Perhaps, one of the most important connections between art and mathematics is the enormous use of the number Φ=(√5+1)/2, better known as the ‘Golden Ratio’. It is very useful in the depiction of human figures because of the expression of this ratio in dimensions of body parts. Also, the incorporation of this number in drawings, such as the golden spiral, gives them a divine appeal, hence it is also sometimes known as God’s own number.

Geometric designs were extremely useful tools to express art in medieval and ancient times. The repetitive nature of these complex geometric designs suggests the infinite power of God.

The Alhambra tilings, constructed by Nasrid, the last of the Mughal emperor in Spain, are periodic and repeat themselves after certain distances. The mathematics of kaleidoscopes, based on symmetry, is so appealing that it has attracted many a scientists to work in that field. Roger Penrose, an Oxford professor invented the most famous set of tiles, named after him, which can be grouped into `vertex stars’ (tiles sharing the same vertex). These tilings can cover the entire space aperiodically which is a phenomenon called quasiperiodicity.

Often, in such a tiling, the ratio of thick to thin rhombi is φ , again the `Golden Ratio’. Another form of symmetry can be observed in the regular polyhedra, which are three dimensional solids in which all faces are identical. Their symmetries can be represented by a group structure. Hence a concept as simple as a self contained system of symmetries, opens the gateway to abstract algebra.

Fractals which are yet another class of visual representation depict high levels of symmetry, more specifically, in self-similarity. It means, no matter how closely it is zoomed in on, the pattern is highly complicated and crinkly and looks similar to the whole fractal itself.

Mathematical formulae, better depicted by art are comparatively easy to understand. Topology is such a branch of mathematics which is almost entirely based on visualisation. The Möbius Strip, which is a one-sided surface, has the boundary of a closed curve. It means that if we start painting the strip from any location, the entire strip gets painted without having to change the sides. Klein’s bottle, again a one-sided surface can be visualized by inverting a piece of rubber tube and by letting it pass through itself so that the outside and inside meet. In addition, coloured versions of the Mandelbrot set and Julia sets, each generated by a set of recursive equations in the complex domain are equally striking. For example, the Glowing Gasket, which is a two dimensional pattern is generated by very simple complex matrices.

Projective geometry, a very useful tool for artists for understanding perspective, helps in incorporating depth and illusion in their artworks.
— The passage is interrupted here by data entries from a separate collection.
First-principles data

* HfZr3O (Pm-3m): r2SCAN, from the Fermi surface average plasma frequency 4.63 eV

An isolated sheet of Ta2CrS6 (C2/m, No. 12) (2 layers) was studied in HSEsol, where its magnetic moment per atom equals 0.31 Bohr magnetons per atom.
A Sn_In center (site 2 of 3) in In3Ga3AlSb7 (Cm, No. 8) (1 in 9) was studied in LDA (remark: doubtful: it includes the strain energy of another functional's geometry), where its substitution energy E_sub equals 0.59 eV.
Within r²SCAN, a (0001)-oriented VPt3 surface (P63/mmc, No. 194) (4.5 Å film) is found to have a γ_surf of 1.78 J/m2.
Within r²SCAN, a neutral Si-on-Sc antisite in Sc3Si5 (P31m) (24-atom cell) is found to have a mean radial displacement of the defect's first coordination shell (positive outward) of -0.026 angstrom and a maximum host-atom displacement of 0.112 angstrom.
Within r2SCAN+SOC, the (110) surface of TiWMoAl (F-43m) (6.6 Å film) is found to have a vacuum work function of 4.56 eV.
Within HISS+SOC, Ca2PdAu (Fm-3m) is found to have a mean density of states in a window of roughly ±0.2 eV centred on EF of 0.350 states/eV per atom and an average band velocity magnitude at EF of 8.229 10⁵ m/s.
A Sn_Pt center (next to 6 Te) in Pt2Te3 (R-3m, No. 166) (1 in 16) was studied in N12 (remark: doubtful: it includes the strain energy of another functional's geometry), where its substitution energy E_sub equals 1.09 eV.
Within r²SCAN, a neutral V_Ga center (next to 2 As and 2 P) in In5Ga2P6As (P1, No. 1) (28-atom cell, from the pure elements) is found to have an E_form of 4.18 eV.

Simulation summary

At the DFT (PBEsol) level, ZnSb2SeSCl2 (Cm, #8) (remark: doubtful) shows an average electronic part of the relative permittivity of 8.530 and a zero-frequency electronic refractive index (directional average) of 2.921.
At the AK13 level, Li2SiSe3 (Cc, #9) shows an average electronic part of the relative permittivity of 4.184 and a zero-frequency electronic refractive index (directional average) of 2.045.
According to DFT (PBEsol), ordered Hf0.5Ti0.5NiSi (R3m, #160) (remark: doubtful) has an average electronic part of the relative permittivity of 20.64 and a zero-frequency electronic refractive index (directional average) of 4.543.
At the EV93 level, Mg2AgAlSe4 (I-42m, #121) shows an average electronic part of the relative permittivity of 5.100 and a zero-frequency electronic refractive index (directional average) of 2.258.
According to N12, SbGaS3 (R3m) (remark: doubtful) has an average electronic part of the relative permittivity of 11.34 and a zero-frequency electronic refractive index (directional average) of 3.368.
At the DFT (PBEsol) level, K2SrSb2O7 (I4/mmm, #139) (remark: doubtful) shows an average electronic part of the relative permittivity of 4.204 and a zero-frequency electronic refractive index (directional average) of 2.050.
At the DFT (PBEsol) level, rhombohedral LaGaO3 (R-3c) shows an average electronic part of the relative permittivity of 5.052, a zero-frequency electronic refractive index (directional average) of 2.248 and a linear birefringence (e-ray index minus o-ray index) of -0.061.
According to DFT-LDA, rubidium hexafluorosilicate (Fm-3m, #225) has an average electronic part of the relative permittivity of 1.970, a zero-frequency electronic refractive index (directional average) of 1.404 and a linear birefringence (e-ray index minus o-ray index) of 0.000. Experimentally, it has a refractive index of 1.3534 (at 589 nm).
At the DFT (PBEsol) level, Cs3KAg2P2 (Pm) (remark: doubtful) shows an average electronic part of the relative permittivity of 7.121 and a zero-frequency electronic refractive index (directional average) of 2.668.
According to N12, ordered Zr0.5Ti0.5PtSi (P-4m2, #115) (remark: doubtful) has an average electronic part of the relative permittivity of 17.51 and a zero-frequency electronic refractive index (directional average) of 4.185.
According to DFT (PBEsol), InAlPAs (Pmm2) (-1.5% uniaxial strain along [001]) (remark: doubtful) has an average electronic part of the relative permittivity of 10.61 and a zero-frequency electronic refractive index (directional average) of 3.257.
According to HLE16, cesium uranyl chloride (C2/m, #12) (+4.5% biaxial strain in the (010) plane) has an average electronic part of the relative permittivity of 2.514 and a zero-frequency electronic refractive index (directional average) of 1.585. In experiments on unstrained Cs2UO2Cl4 (C2/m), the refractive index is 1.695 (at 589 nm, greatest principal value).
Compound & Space group & System & experiment & Method & Remark & Result \\
\hline
MgSnO3 & Pnma & - & - & DFT (r2SCAN) & - & mass per unit volume 5.774 g/cc; mean nearest-neighbour distance 2.034 Å; a 5.397 Å; b-axis lattice constant 7.737 Å; lattice parameter c 5.263 Å; average distance from the Mg site to its 8 nearest neighbors 2.385 Å \\
MgZnCo$_{2}$F$_{10}$ & C2, #5 & - & - & DFT (r2SCAN) & - & mass per unit volume 3.944 g/cc; mean nearest-neighbour distance 1.896 Å; a 8.392 Å; b-axis lattice constant 6.102 Å; lattice parameter c 7.278 Å; conventional unit cell angle β 116.1 deg \\
In$_{3}$Al$_{5}$Sb$_{8}$ & P3m1, #156 & - & - & DFT (r2SCAN) & - & mass per unit volume 4.776 g/cc; mean nearest-neighbour distance 2.713 Å; a 4.455 Å; lattice parameter c 29.40 Å; average distance from the Sb site to its 4 nearest neighbors 2.739 Å \\
Ba$_{2}$TaTiO$_{6}$ & Fm-3m, #225 & - & - & DFT (PBEsol) & - & mass per unit volume 7.554 g/cc; mean nearest-neighbour distance 2.186 Å; a 8.078 Å; average distance from the Ta site to its 6 nearest neighbors 2.019 Å \\
ZnCdSe$_{2}$ & P3m1, #156 & - & - & DFT (PBEsol) & - & mass per unit volume 5.541 g/cc; mean nearest-neighbour distance 2.491 Å; a 4.124 Å; lattice parameter c 6.830 Å; average distance from the Zn site to its 4 nearest neighbors 2.479 Å \\
ZrSi$_{3}$N$_{4}$ & R-3m, #166 & - & - & DFT (PBE) & - & mass per unit volume 5.046 g/cc; mean nearest-neighbour distance 1.991 Å; a 2.902 Å; lattice parameter c 31.35 Å; average distance from the Si site to its 6 nearest neighbors 2.025 Å \\
V$_{2}$HfSi & Fm-3m, #225 & +3% [001] uniaxial strain & - & DFT (PBEsol) & doubtful & mass per unit volume 8.876 g/cc; mean nearest-neighbour distance 2.657 Å; smallest first-neighbour distance of vanadium 2.657 Å; longest V bond length in the first coordination shell 2.657 Å; avg. transverse strain ε$_{T}$ -1.309 % \\
ZnZrO$_{2}$Se & P4/mmm, #123 & - & - & DFT (PBEsol) & - & mass per unit volume 4.988 g/cc; mean nearest-neighbour distance 2.313 Å; a 3.969 Å; lattice parameter c 5.656 Å; average distance from the Zn site to its 4 nearest neighbors 2.806 Å \\
CaMnSb$_{2}$ & I4/mmm, #139 & pressurized to 8 GPa & CaMnSb2 (SrZnSb2 type, Pnma) at ambient pressure: density 5.43 g/cm³ (single crystal, X-ray density, X-ray diffraction) & DFT (r2SCAN) & - & mass per unit volume 6.194 g/cc; mean nearest-neighbour distance 2.872 Å; average distance from the Ca site to its 12 nearest neighbors 3.269 Å \\
CsTlF$_{3}$ & Fm-3m, #225 & (001) plane strained biaxially by +2% & - & DFT (LDA) & - & mass per unit volume 6.267 g/cc; mean nearest-neighbour distance 2.426 Å; smallest first-neighbour distance of cesium 3.321 Å; longest Cs bond length in the first coordination shell 3.367 Å; strain perpendicular to the (001) plane -0.944 % \\
Ru$_{2}$GeSi & Pmn2$_{1}$, #31 & - & - & DFT (PBEsol) & - & mass per unit volume 9.058 g/cc; mean nearest-neighbour distance 2.454 Å; a 2.975 Å; b-axis lattice constant 5.861 Å; lattice parameter c 6.370 Å; average distance from the Ru site to its 10 nearest neighbors 2.658 Å \\
Pb$_{3}$C$_{2}$Ge & I-4m2, #119 & - & - & DFT (PBEsol) & - & mass per unit volume 8.814 g/cc; mean nearest-neighbour distance 2.395 Å; a 3.884 Å; lattice parameter c 17.94 Å; mean first-shell distance at the Pb site 2.334 Å \\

In this approach, unlike Euclidean geometry where only two points define a line, it is assumed that each straight line has at least three points with one focused at infinity. Hence, no two lines are parallel. Donald Coxeter and M. C. Eschers who work on non Euclidean geometry are a marvel in the field and have also influenced art to a great extent.

Several other sciences also use this connection. Anamorphis is a technique in which an image is mathematically distorted so that it makes sense only when it is viewed along certain angle. It is a good demonstration of the mathematics of transformations. Origami, the Japanese craft of creating exquisite three dimensional shapes solely by folding paper utilizes complex geometrical patterns of creases made up of triangles and squares, many of which are congruent.
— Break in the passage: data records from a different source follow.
Simulation summary

Crystal	Space group	System	Theory	Remark	Result	measured
SiSn	P63mc	at 2 GPa	LAK	-	volume per atom 27.5 Å³/atom	-
cubic MnTe2	Pa-3	-	r2SCAN	doubtful	volume per atom 28.5 Å³/atom	-
Ni	-	-	PBE	-	near-Fermi-level density of states (DOS, window half-width ≈ 0.2 eV) 1.694 states/eV per atom; avg. Fermi velocity v_F 2.796 10⁵ m/s; degree of spin polarisation around E_F -79.91 %; isotropic shear modulus μ (Hill approximation) 94.54 GPa; Hill-averaged Young's modulus 244.3 GPa; C12 156.7 GPa	shear modulus 80 GPa, Young's modulus 207 GPa, C12 147.3 GPa (single crystal, 293 K, adiabatic)
orthorhombic TiSrO3	Amm2	biaxially strained by -2% in the (010) plane	r2SCAN	doubtful	volume per atom 11.7 Å³/atom	unstrained TiSrO3 (Pm-3m): volume 11.91 Å³/atom (diffraction)
hexagonal diamond Si	P63/mmc	+1% uniaxial strain along [1-100]	PBEsol	-	mean lateral strain ε_lat -0.195 %	-
BiMnSbTe4	-	two-dimensional (2D) nanosheet	HSE06	-	total magnetic moment per atom 0.71 μB per atom	-
mu-Co6Nb7	-	biaxially strained by +1% in the (0001) plane	PBEsol	-	near-Fermi-level density of states (DOS, window half-width ≈ 0.4 eV) 1.058 states/eV per atom; total energy per atom referenced to zero strain 3.235 meV per atom; mean in-plane stress (negative in compression) 3.882 GPa	-
TaNbP2	Pmm2	-0.5% uniaxial strain along [100]	PBEsol	-	computed band gap 0.00 eV	-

Computed values

When La2V2O3Te2 (space group I4/mmm) is calculated with r²SCAN, the atomic volume is 19.4 Å³ per atom.

We ran HSE on RaSr2Br6 (space group P-3m1) and found that its theoretical smallest direct gap is 5.68 eV.

We ran r2SCAN with independent particles and HSE06's gap, at long wavelengths on LiLuOF2 (space group P2_1/c) (gap: HSE06, wavelength: 589, thickness: 500) and found that its independent-particle refractive index in the long-wavelength limit is 1.65 and its independent-particle birefringence Δn in the long-wavelength limit is 0.042.

When Na2O (Fm-3m) is measured, the volume is 14.25 Å³/atom (diffraction). When Na2O (space group Fm-3m) is calculated with GGA-PBE, the atomic volume is 14.6 Å³ per atom.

Simulation summary

Within vdW-DF-cx, a (10$\bar{1}$1)-oriented Ag$_{2}$Cu$_{5}$ surface in R$\bar{3}$m, #166 (11.5 Å thick film) is found to have a work function of 4.41 eV.
Mg$_{3}$Se$_{2}$Te in Cm, #8 was studied in r²SCAN, where its Hill shear modulus equals 16.37 GPa, its aggregate Young's modulus Y (VRH) equals 43.80 GPa, its ν$_{H}$ equals 0.338, its aggregate compressional wave velocity V$_{P}$ equals 4.389 km/s, its transverse sound velocity v$_{t}$ of the polycrystalline aggregate equals 2.170 km/s and its Debye temperature (elastic) equals 237.3 K.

Computed values

1. Yb2AsI in P63/mmc: r2SCAN formation energy -1.57 eV per atom
2. Cs3Mo2Cl9 in R3m: PBE net magnetic moment 0.00 μB per atom
3. Tl2AgSbSe4 in I-42m: HSE06 calculated band gap 1.02 eV
4. Ag2RaGeS4 in I-42m: PBEsol volume 23.5 Å³ per atom
5. LaRu3SiB in P-6m2: r2SCAN density 8.79 g/cm³, energy above competing phases 99 meV/atom, cohesive energy 6.15 eV/atom, states at Fermi level 0.61 per eV per atom
6. NdCo4B in P6/mmm: r2SCAN (remark: 4f levels left out) calculated band gap 0.00 eV
7. LaTaN2I2 in P2/m: r2SCAN+rVV10 volume 23.2 Å³ per atom
8. AlCrO3(AsO4) in P1, element: Li: r2SCAN+U mean voltage of filling it with Li 4.06 V, capacity on filling it with Li 98 mAh/g
9. Mn2PtTe3I2 in P-3m1: r2SCAN+rVV10 (remark: the magnetic order is undecided) largest atomic moment 4.55 μB, magnetisation 0.00 T, lead of parallel spins over the best other order -167 meV per magnetic atom
10. PaOs2IrB2 in Cmmm: PBEsol excess of the states just below the Fermi level over those just above 7 %, density of states on the side that has fewer 0.46 per eV per atom
11. Ta2NbI7 in I4/mmm: r2SCAN+rVV10 volume 34.9 Å³ per atom
12. Co3Pt in Pmmn: r2SCAN largest atomic moment 2.05 μB, magnetisation 1.46 T, size of the spin polarisation at Fermi level 51 %, lead of parallel spins over the best other order 112 meV per magnetic atom [experimental value: Co3Pt (hexagonal, P63/mmc): saturation magnetisation 1.4 T]
13. Ni3Sn-type Mg0.75Cd0.25: r2SCAN bulk modulus 46 GPa
14. Pd6GeSi2 in P-62m: r2SCAN volume 14.5 Å³ per atom
15. Ag2Ni2TiO5 in Pm: r2SCAN+U formation energy -1.52 eV per atom
16. CsMgI3 (cesium magnesium iodide) in I4/mcm: HSE06 calculated least direct gap 2.57 eV [experimental value: CsMgI3 (CsNiCl3 type, P63/mmc): band gap 4.8 eV (approximate value)]
17. CoFeVO4 in Pm: r2SCAN+U largest atomic moment 3.94 μB, magnetisation 0.00 T, lead of parallel spins over the best other order -120 meV per magnetic atom
18. HgIn2Te4 in C2/m: r2SCAN+rVV10 net magnetic moment 0.00 μB per atom
19. BaSrNbMoO6 in F-43m: r2SCAN volume 13.4 Å³ per atom
20. TlCuP2S6 in R3: r2SCAN+rVV10 density 4.05 g/cm³, energy above competing phases 59 meV/atom, cohesive energy 3.51 eV/atom
21. CaMg2N2 (calcium magnesium nitride) in P-3m1: PBE formation energy -0.78 eV per atom
22. Hg2TeI2 in Cc: HSE06 calculated least direct gap 2.01 eV, density 6.23 g/cm³, energy above competing phases 19 meV/atom
23. TlBr in I41md: rev-vdW-DF2 density 6.57 g/cm³ [experimental value: TlBr (cubic, Pm-3m): density 7.557 g/cm³ (290.3 K)]
24. SrMnO2 in P2/m: r2SCAN+U formation energy -2.49 eV per atom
compound	space group	system	lab value	method	volume per atom [A^3/atom]
L21 Co₂MnGe	-	-	-	DFT-PBE	11.8
magnesium bismuth titanium oxide MgBi₂TiO₆	R3	-	-	DFT (LDA)	12.0
yttrium scandium nitride YScN₂	P4̄m2	-	-	DFT-PBEsol	15.9
strontium calcium zirconium oxide SrCaZr₂O₆	P4/mmm	-	-	DFT-PBE	14.3
3C-silicon carbide	-	-	volume 10.35 Å³/atom (diffraction)	r²SCAN+D3(BJ)	10.2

The incorporation of computational techniques in mathematical visualisation has helped in the exponential growth of the visual media. For instance, the animated movies we see are based upon algebraic equations over a complex domain. Also, for depicting 3-dimensional rotations, special type of numbers called quaternions, are used. The 360° views used in computer games, and for example, for displaying tourist sites like Taj Mahal, utilise the principles of projective transformations. In this method, three points are considered in the overlapping portion of both the images and a projective transformation is mapped from and onto these points. This helps in effective merging of the two photographs and hence creating 360° view.

Yet, computers are still to understand the mechanism of the human brain which transforms the 2-dimensional images built on our retina to visualise a 3-dimensional world. Hence our brain is able to solve, in although an unexplainable way, a very difficult problem that most of the computers still have trouble with.

Mathematics has given a new dimension to the definition of visualisation which will undoubtedly be of tremendous importance in the long run. The boundaries of visual art and mathematics have now grown fainter and the intricate connection between them is clearly visible today.